● **EXERCISE INSTRUCTIONS**: Begin at the line containing "Calculations on WMoO6" in the data below and go on through the line containing "With GFN1-xTB (tight", repeating each line exactly; include both ends and no other line.

Stored data
*** Begin section ***
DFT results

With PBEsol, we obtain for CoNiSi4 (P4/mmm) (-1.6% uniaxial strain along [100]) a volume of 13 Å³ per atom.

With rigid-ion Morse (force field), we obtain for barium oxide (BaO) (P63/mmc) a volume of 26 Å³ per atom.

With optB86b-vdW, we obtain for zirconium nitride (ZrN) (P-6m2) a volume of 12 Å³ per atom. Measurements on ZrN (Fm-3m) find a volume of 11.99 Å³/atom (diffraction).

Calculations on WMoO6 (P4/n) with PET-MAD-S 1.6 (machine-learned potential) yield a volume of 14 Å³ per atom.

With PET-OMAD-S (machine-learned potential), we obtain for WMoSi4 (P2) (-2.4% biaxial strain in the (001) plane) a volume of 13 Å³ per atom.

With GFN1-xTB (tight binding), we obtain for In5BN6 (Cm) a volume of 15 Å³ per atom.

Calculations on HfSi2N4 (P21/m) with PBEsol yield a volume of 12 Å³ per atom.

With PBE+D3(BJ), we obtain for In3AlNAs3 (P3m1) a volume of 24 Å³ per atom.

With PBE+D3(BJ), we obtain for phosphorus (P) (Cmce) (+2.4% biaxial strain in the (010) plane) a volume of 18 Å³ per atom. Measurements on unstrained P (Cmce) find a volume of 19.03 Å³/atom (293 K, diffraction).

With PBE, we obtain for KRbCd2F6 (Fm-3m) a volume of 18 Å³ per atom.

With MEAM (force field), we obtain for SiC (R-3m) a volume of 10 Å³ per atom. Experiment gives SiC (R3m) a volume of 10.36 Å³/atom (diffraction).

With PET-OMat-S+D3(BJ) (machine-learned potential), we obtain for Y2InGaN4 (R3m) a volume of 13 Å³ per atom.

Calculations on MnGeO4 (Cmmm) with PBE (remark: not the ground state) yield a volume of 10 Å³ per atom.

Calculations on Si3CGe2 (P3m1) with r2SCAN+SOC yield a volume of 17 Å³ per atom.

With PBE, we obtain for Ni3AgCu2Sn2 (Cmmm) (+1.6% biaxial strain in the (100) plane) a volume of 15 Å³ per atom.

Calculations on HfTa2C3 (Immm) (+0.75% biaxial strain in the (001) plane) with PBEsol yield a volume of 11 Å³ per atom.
*** End section ***
● **FINISHED EXERCISE**:
Calculations on WMoO6 (P4/n) with PET-MAD-S 1.6 (machine-learned potential) yield a volume of 14 Å³ per atom.

With PET-OMAD-S (machine-learned potential), we obtain for WMoSi4 (P2) (-2.4% biaxial strain in the (001) plane) a volume of 13 Å³ per atom.

With GFN1-xTB (tight binding), we obtain for In5BN6 (Cm) a volume of 15 Å³ per atom.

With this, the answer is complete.